- ACTIVITY: According to the osprey taxonomy text, which subspecies is found in the Caribbean?

As you've suggested Greg the taxonomy of the Eastern Osprey Pandion cristatus
is not straight forward.
Yes, Wink et al 2004 does suggest that the subspecies haliaetus, carolinensis
and cristatus be elevated to full species status and this was accepted by
Christidis and Boles in 2008, thus Eastern Osprey Pandion cristatus. However
other research only recognise Pandion haliaetus as a single species, with four
- nominate haliaetus (Palearctic)
- carolinensis (North America)
- ridgwayi (Caribbean)
- cristatus or leucocephalus (Australasia and New Caledonia)
This is the taxonomic arrangement recognized by BirdLife International, the
Clements Checklist (Cornell Lab of Ornithology) and by the IOC World Bird list.
Most on-line birding atlases (becuase they are creating a worldwide data-set)
adopted one of these main checklists. I'm not sure which list Birdpedia uses,
Clements I think. Eremaea is the same, it has adopted Clements (although it is
planning to move to IOC).

- STUDY MATERIAL:
Simulation summary

Calculations on CuNa2KO2 [I4mm, #107] with r²SCAN+rVV10 yield a ΔEf of -1.25 eV per atom.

O-covered Cu(100) at a coverage of 23.7 O atoms/nm², starting from the clean surface, removal of one surface atom as CuO(g), lateral cell area of 1.01 nm² by RPBE//r²SCAN+rVV10 (remark: not checked against measurements; a rebuilt layer, which a real surface needn't reach; an upper bound; its electronic state is in doubt; r2SCAN+rVV10's magnetism here may be an artefact) => energy required for removal at the least strongly held site found, any ligands being taken from the surface 4.52 eV
pair of neutral B and Zr atoms in vacuum, lowest-lying state found, classical elastic scattering, repulsive part of the interaction, B initially at rest, vs. Zr lab kinetic energy by scalar-relativistic r²SCAN (remark: not checked against measurements) => nuclear stopping cross section per target atom at a projectile energy of 944 eV 427 eV Å², nuclear stopping cross section per target atom at a projectile energy of 2832 eV 721 eV Å², nuclear stopping cross section per target atom at a projectile energy of 9439 eV 1080 eV Å², nuclear stopping cross section per target atom at a projectile energy of 28317 eV 1350 eV Å²
bare alpha-Al₂O₃ (0001), surface Al atom (bonded to 3 O, and to C of the adsorbate; 0.4 Å above the adsorbate-free surface's top heavy atom) beside intact adsorbed hexafluorobutadiene, θ = 0.73 nm⁻² by HSE06 ΔSCF on r²SCAN+rVV10 geometries (remark: its lab check passed, but had no case like this; its calibration, in a metal, may not carry over) => Al 2p3/2 core-level binding energy (CLBE, from the surface's pre-adsorption vacuum level, aligned to one measured peak) 77.57 eV
Mo(110) (clean surface), bis(tert-butylimido)bis(dimethylamido)molybdenum adsorbed on a full inhibitor layer of aniline (bound by aniline → C6H6N* + ½ H2; 2.6 per nm²), less one molecule per cell,, lateral cell area: 1.54 nm² by optB88-vdW//r²SCAN+rVV10 (remark: not checked against measurements) => molecular adsorption energy (negative if bound) -1.21 eV
hexagonal Pd₂Si (space group P6̄2m, #189), free-standing (112̄0) slab, 0.65 nm thick,, 10 atomic planes, asymmetric terminations, upper surface ending in Pd and cut 0.44 Å above the next Pd plane by r²SCAN => optimized spacing between layers 1 and 2, counted from the top surface 0.659 Å, optimized spacing between layers 2 and 3, counted from the top surface 0.365 Å, optimized spacing between layers 3 and 4, counted from the top surface 0.543 Å
Si(100)-(2×1) with every dimer capped by one NH₂ and one H, the NH₂ groups aligned on one side of the row, O atom (in ClMoO2; bonded to Mo; one of 2 alike) of the adsorbed product of the step N-H* + MoO2Cl2 → N-MoO2Cl* + HCl, θ = 0.85 nm⁻² by HSE06 ΔSCF on r²SCAN+rVV10 geometries (remark: not checked against measurements; the product may have lower forms; less sure, as electrons probably drifted into a level that the hole pulls down) => O 1s CLS vs. Mo-bonded O in gas-phase MoO₂Cl₂ -3.34 eV
H₂O on unpassivated amorphous InGaZnO₄, coverage 0.86 per nm², reacted: split into OH (on Ga and In) and H (on O), 1 O-H bond opened by RPBE-D3//r²SCAN+rVV10 (remark: not checked against measurements; one small patch, and a learned potential made the glass; other products may be lower) => ΔE_ads, reactive, from the gas phase (exothermic < 0) -0.78 eV
W(110) (clean surface), reaction AlMe2(OiPr) → AlMe(OiPr)* + Me* (AlMe2(OiPr) = isopropoxodimethylaluminium) at a full inhibitor layer of acetylacetone (enol) (bound by Hacac → C5H7O2* + ½ H2; 2.7 per nm²), lateral cell area: 1.48 nm² by rev-vdW-DF2//r²SCAN+rVV10 (remark: not checked against measurements) => E(adsorbed products) − E(separated reactants) 0.23 eV
β-Si3N4 (space group P63/m), Sb on N's site, on the N site with 3 Si neighbours at a mean 1.74 Å, net spin 1 μB at charge -1 and 0 μB at charge -2, in a metastable form at charge -2 by HISS (remark: it has rearranged away from the named sites; one charge is never the lowest (negative U); such barriers missed their lab check, and real ones can be far lower) => classical electron trapping barrier from configuration-coordinate potential energy curves, defect charge -1 before capture 0.00 eV, non-radiative electron-capture barrier by Marcus theory, starting from charge state -1 0.01 eV, nonradiative hole capture barrier in the Marcus approximation, charge state -2 before capture 1.97 eV
α-cristobalite SiO₂(101) surface with 4.9 single silanols/nm², etch step (*O)2GeF2 + HCl(g) → (*O)GeClF2 + *OH (HCl breaking the Ge-O back bond; once the site has reacted with 1 HF; Ge in place of the reacting Si atom), periodic slab with a lateral area of 1.63 nm² by rev-vdW-DF2//r²SCAN+rVV10 (remark: r2SCAN+rVV10 missed its lab check on barriers) => Ea (from the adsorbed state) 0.93 eV, saddle-point energy relative to the separated-reactant asymptote 0.54 eV, backward activation energy Ea,b 1.03 eV
corundum-type Ga₂O₃, carbon substitutional on oxygen by HSE => nearest-neighbour C–Ga distance, charge state -2 1.89 Å, off-center displacement of C (charge state -2) 0.05 Å
ZrO₂ (polar orthorhombic Pca2₁) doped with Mg on 3.12% of the cation sublattice and charge-balanced by vacancies on 1.56% of O sites, biaxially strained (0%) (001) film, single Zr₃₁MgO₆₃ SQS, coherent polarization reversal by exchange of the polar and nonpolar spacer layers by HSE06 on r²SCAN+rVV10 geometries (remark: not checked against measurements) => polarisation switching barrier 37.7 meV per formula unit
the gas-phase dissociative ionization e⁻ + BBr2(SH) → BBr2⁺ + SH + 2 e⁻ by r²SCAN-D4//ωB97X-D3(BJ) (remark: not checked against measurements) => Eth (thermochemical, 0 K) 11.51 eV
clean Cu₂O(111) surface, ordered monolayer of the thiol C12H10S (R-SH → RS* + H*, R = biphenyl-4-yl, H* on a surface anion) by BEEF-vdW on rev-vdW-DF2 geometries (remark: not checked against measurements; a non-stoichiometric surface may be more stable; a small difference, which magnifies errors; at one density or more, the molecules pull a cation off the surface, and may etch it; at one density or more, includes a rearrangement of the surface) => energy change per molecule added on taking the packing density from 3.23 to 4.84 per nm² (negative if energy is released) -0.7 eV
cubic CsHgBr₃ (space group Pm3̄m, #221), at the r2SCAN equilibrium geometry by HSE (remark: without dispersion, so weakly bound layers or chains may lie too far apart; its Fermi surface is small, so slight doping could change this greatly) => ⟨vF⟩ 5.08 ×10⁵ m/s
CoSi₂, type A step (close-packed edge, {100}-type riser) between (111) terraces, fluorite structure, unreconstructed, full Si-Co-Si trilayer termination, stoichiometric single-layer step on vicinal (113), terrace width 5.4 Å, second most stable edge in PBEsol at midpoint chemical potentials, lowest-coordinated edge atom 5-fold Si by LDA on rescaled PBEsol geometries (remark: the same calculation in r2SCAN+rVV10 missed its lab check) => E_step per period along the step 1289 meV, step formation energy β per unit length 344.7 meV/Å
clean AlN(101̄0), Cl atom (bonded to Al of the surface) of reacted BCl3 (split into BCl2 (on Al and N) and Cl (on Al)), θ = 1.08 nm⁻² by r²SCAN ΔSCF on r²SCAN+rVV10 geometries (remark: its lab check passed, but had no case like this; other products may be lower) => Cl 2p3/2 core-level binding energy (CLBE, from the surface's pre-adsorption vacuum level, aligned to one measured peak) 202.96 eV
H at an interstitial site in amorphous In-Zn oxide (In:Zn = 1:2 at. ratio), 156-atom supercell, sample 7, EF at the CBM, referenced to ½H₂ by HSE (remark: a learned potential made the glass; not checked against measurements; corrected for the glass's own relaxation) => E_f at the most stable site (q = +1) -1.25 eV
Si₂N₂O (amorphous), one Kr atom, at the bottleneck of one cell, ring of 6 Si, 3 N and 3 O atoms, centered 1.46 Å from the nearest atom of the unperturbed glass, shortest Kr–Si distance 2.24 Å by r²SCAN on r²SCAN+rVV10 geometries (remark: not checked against measurements; a learned potential made the glass; bonds of the glass change) => overall permeation barrier along the optimal minimum-energy path (MEP) through the glass, referenced to the isolated gas species 7.91 eV
Ru(0001) (clean surface), Hf(NO3)4 adsorbed on a full inhibitor layer of acetic acid (bound by AcOH → C2H3O2* + ½ H2; 7.6 per nm²), less one molecule per cell,, 1.57 nm² periodic slab, gas held at 10 Pa by transition-state theory on r²SCAN+rVV10 (remark: not checked against measurements; the adsorbed precursor has a lower state, perhaps behind a barrier; the adsorbed precursor is ionized, so this holds only at about one per cell; with estimated vibrations) => lg θeq for molecular adsorption at 250 °C, with no reactions considered -6.9
amorphous indium gallium zinc oxide with an atomic ratio of In:Ga:Zn = 1:3:2, O atom (bonded to 1 In and 3 Zn at 2.01 to 2.12 Å), defect-free quenched configuration #4 by r²SCAN with semicore states (remark: such values missed their lab check; a learned potential made the glass) => ¹⁷O C_Q -3.14 MHz
Ru_S point defect in suspended monolayer 2H-MoS₂ by HSE (remark: such values missed their lab check) => E(+/0) - E_VBM 0.46 eV, E_CBM - E(+/0) 1.76 eV, vacuum-referenced (+1/0) charge transition level -5.91 eV
H at an interstitial site in amorphous In-Ga oxide (In:Ga = 1:2 at. ratio), +1 charge state, OH with O bonded to Ga×2 (2.08/2.13 Å) and In (2.20 Å), d(H···O) = 1.59 Å to the next O by r²SCAN (remark: a learned potential made the glass; this method's wavenumbers just missed their lab check) => harmonic O–H stretch wavenumber 2978 cm⁻¹, R_O-H 1.000 Å, Bader net charge on hydrogen 0.62 e
decomposition of adsorbed Al(Me-amd)(C₂H₅)₂ to surface-bound Al(Me-amd)(C₂H₅) and C₂H₅ fragments over Al/Co-terminated CoAl(110), Me-amd: N,N'-dimethylacetamidinate by rev-vdW-DF2 (remark: this method missed its lab check) => reaction barrier measured from the adsorbed reactant 0.23 eV, transition-state energy relative to the gas-phase reactant -1.69 eV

- THE ANSWER: ridgwayi